A json format, though easy to produce, will be larger in size as compared to a binary format. Another option is to serialize the objects representing these files and send it over the network. Serialization has the overhead of metadata which is required for deserialization. A custom binary format, is probably the most space efficient solution. A comparision between the size of file produced by serialization and the binary format file should be performed to check how much of a difference there is in the size.
The rdiff utility by librsync uses a custom binary format.
Here are the initial ideas(almost identical to the formats used by rdiff) for custom binary formats.
Header:
- A numerical representation of the weak checksum algorithm(2 bytes).

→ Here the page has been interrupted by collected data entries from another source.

Relaxed structures from a DFT study of Sn on Si's site next to a vacancy of Si in Si (Fd-3m)

They can include metastable forms and reference structures, such as a clean host or a free molecule. Learned potentials proposed many of the starting structures, and made any amorphous part.

A periodic cell (Si254Sn), relaxed in r2SCAN:
255
Lattice="-10.8885 10.8885 10.8885 10.8885 -10.8885 10.8885 10.8885 10.8885 -10.8885" pbc="T T T"
Si 9.533 9.523 -9.523
Si 10.892 8.162 -8.162
Si 9.525 6.804 -6.804
Si 12.23 9.53 -6.776
Si 5.439 5.428 -5.428
Si 10.884 5.442 -5.442
Si 8.162 8.165 -5.443
Si 13.579 8.166 -5.428
Si 10.869 10.896 -5.429
Si 4.082 4.056 -4.056
Si 9.522 4.081 -4.081
Si 14.971 4.127 -4.127
Si 6.801 6.803 -4.082
Si 12.233 6.799 -4.065
Si 9.516 9.525 -4.073
Si 6.805 12.243 -4.09
Si 5.443 2.679 -2.679
Si 10.892 2.724 -2.725
Si 16.332 2.75 -2.75
Si 8.162 5.444 -2.722
Si 13.612 5.446 -2.724
Si 5.44 8.164 -2.721
Si 10.877 8.169 -2.712
Si 8.158 10.889 -2.715
Si 5.441 13.601 -2.732
Si 9.531 1.363 -1.364
Si 14.975 1.378 -1.378
Si 6.802 4.082 -1.359
Si 12.253 4.084 -1.361
Si 4.076 6.801 -1.363
Si 9.519 6.804 -1.354
Si 6.799 9.525 -1.357
Si 4.081 12.247 -1.362
Si 6.811 14.954 -1.375
Si 4.081 17.665 -1.377
Si 4.116 1.276 -1.277
Si 1.373 4.057 -1.348
Si 0.034 -0.02 0.02
Si 10.89 0.001 -0.002
Si 16.333 0.009 -0.009
Si 2.741 2.685 0.02
Si 8.181 2.74 -0.007
Si 13.614 2.723 -0.003
Si 5.439 5.442 0.001
Si 10.895 5.451 -0.001
Si 2.712 8.165 -0.009
Si 8.161 8.168 0.006
Si 5.442 10.889 0.003
Si 2.72 13.61 -0.002
Si 5.445 16.317 -0.029
Si 5.519 -0.095 0.094
Si 9.523 -1.357 1.356
Si 14.973 -1.358 1.358
Si 1.444 1.276 1.395
Si 6.834 1.378 1.361
Si 12.253 1.362 1.359
Si 17.697 1.364 1.355
Si -1.335 4.056 1.36
Si 4.087 4.075 1.366
Si 9.537 4.093 1.363
Si 14.975 4.085 1.358
Si 1.358 6.801 1.355
Si 6.802 6.804 1.362
Si 12.253 6.811 1.363
Si 4.08 9.525 1.358
Si 9.526 9.53 1.364
Si 1.36 12.247 1.359
Si 6.803 12.251 1.365
Si 4.078 14.978 1.356
Si 1.341 17.665 1.359
Sn 4.766 -2.043 2.043
Si 10.881 -2.717 2.717
Si 16.33 -2.725 2.725
Si 8.185 0.03 2.723
Si 13.61 -0.003 2.72
Si 19.055 -0.001 2.718
Si 0.042 2.68 2.722
Si 5.448 2.717 2.727
Si 10.899 2.732 2.719
Si 16.335 2.721 2.718
Si -2.706 5.428 2.718
Si 2.723 5.442 2.718
Si 8.167 5.447 2.723
Si 13.616 5.448 2.72
Si 0.001 8.164 2.718
Si 5.447 8.168 2.725
Si 10.889 8.17 2.724
Si 2.724 10.89 2.72
Si 8.168 10.893 2.728
Si -0.011 13.6 2.72
Si 5.439 13.619 2.717
Si 2.691 16.316 2.722
Si 2.815 -0.096 2.795
Si 4.006 -3.989 3.989
Si 6.713 -1.286 3.987
Si 9.492 -4.063 4.063
Si 14.97 -4.092 4.092
Si 12.248 -1.365 4.082
Si 17.693 -1.363 4.08
Si -1.361 1.36 4.081
Si 4.081 1.377 4.112
Si 9.546 1.376 4.09
Si 14.973 1.357 4.077
Si 1.362 4.082 4.081
Si 6.807 4.084 4.084
Si 12.256 4.09 4.084
Si -1.361 6.804 4.08
Si 4.084 6.804 4.08
Si 9.528 6.809 4.084
Si 1.365 9.526 4.077
Si 6.814 9.529 4.092
Si -1.369 12.242 4.084
Si 4.086 12.252 4.081
Si 1.345 14.954 4.09
Si 5.409 -5.36 5.359
Si 10.863 -5.432 5.431
Si 8.082 -2.689 5.36
Si 13.606 -2.728 5.446
Si 10.887 -0.002 5.443
Si 16.33 -0.005 5.44
Si -2.723 2.722 5.441
Si 8.168 2.725 5.446
Si 13.609 2.715 5.437
Si -5.443 5.444 5.441
Si 0 5.444 5.44
Si 5.446 5.447 5.444
Si 10.888 5.448 5.444
Si -2.722 8.165 5.441
Si 2.727 8.168 5.44
Si 0.006 10.89 5.437
Si 5.45 10.893 5.446
Si -2.727 13.61 5.444
Si 2.724 13.612 5.442
Si 5.445 0.029 5.46
Si 2.715 2.74 5.458
Si 8.182 8.17 5.46
Si 9.524 -6.803 6.802
Si 6.785 -4.063 6.768
Si 12.237 -4.091 6.801
Si 4.078 -1.356 6.799
Si 9.484 -1.361 6.762
Si 14.968 -1.365 6.804
Si 1.358 1.364 6.808
Si 6.812 1.375 6.823
Si 12.249 1.357 6.805
Si -1.36 4.081 6.801
Si 4.085 4.093 6.815
Si 9.529 4.087 6.807
Si 14.973 4.073 6.795
Si -4.082 6.804 6.804
Si 1.368 6.804 6.798
Si 6.807 6.809 6.806
Si 12.25 6.807 6.806
Si -6.801 9.522 6.813
Si -1.351 9.525 6.795
Si 4.087 9.53 6.803
Si 9.554 9.528 6.832
Si -4.087 12.247 6.806
Si 1.364 12.25 6.805
Si 6.812 12.262 6.8
Si 8.153 -5.431 8.14
Si 10.861 -2.723 8.139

- A numerical representation of the strong checksum algorithm(2 bytes).
- Block size(4 bytes).
Therefore, its possible to represent 2^16^ different weak checksum algorithms and strong checksum algorithms, which at the time seems good enough for the foreseeable future.
Body:
The body will consists of blocks of signatures. Each block will consist of the weak checksum signature and the strong checksum signature. The size of these signatures will depend on which weak checksum and strong checksum algorithms have been used. These can be inferred from the header.
Signature File
struct sigFile{
header,
body
}
Signature Header
struct sigHeader{
weakChecksumType,
strongChecksumType,
blockSize
}
Signature Body
struct sigBody{
weakChecksum,
strongChecksum
}
Delta File
struct deltaFile {
header,
body
}
Delta Body
struct deltaBody {
commands[]
}
Literal Command
struct literalCommand {
commandType,
length, // How many bytes to append
bytes[] // New data to append
}
Copy Command
struct copyCommand {
commandType,
start, // offset in the old /basis file to begin copying data
length // number of bytes to copy from the old/basis file
}
End Command
struct endCommand {
commandType
}
Header:
- 1 byte to represent the delta type.
Body:
- Series of commands followed by one or more arguments. The size of command is 1 byte.
The commands are:
- Literal command: The literal command is followed by two arguments, length indicating the number of bytes to append, followed by the bytes to append.
- Copy command: The copy command is followed by two arguments, start indicating the offset in the basis file to begin copying data from, followed by length which indicates how many bytes to copy.
- End command: End command doesn't have any arguments. It represents the end of the delta file.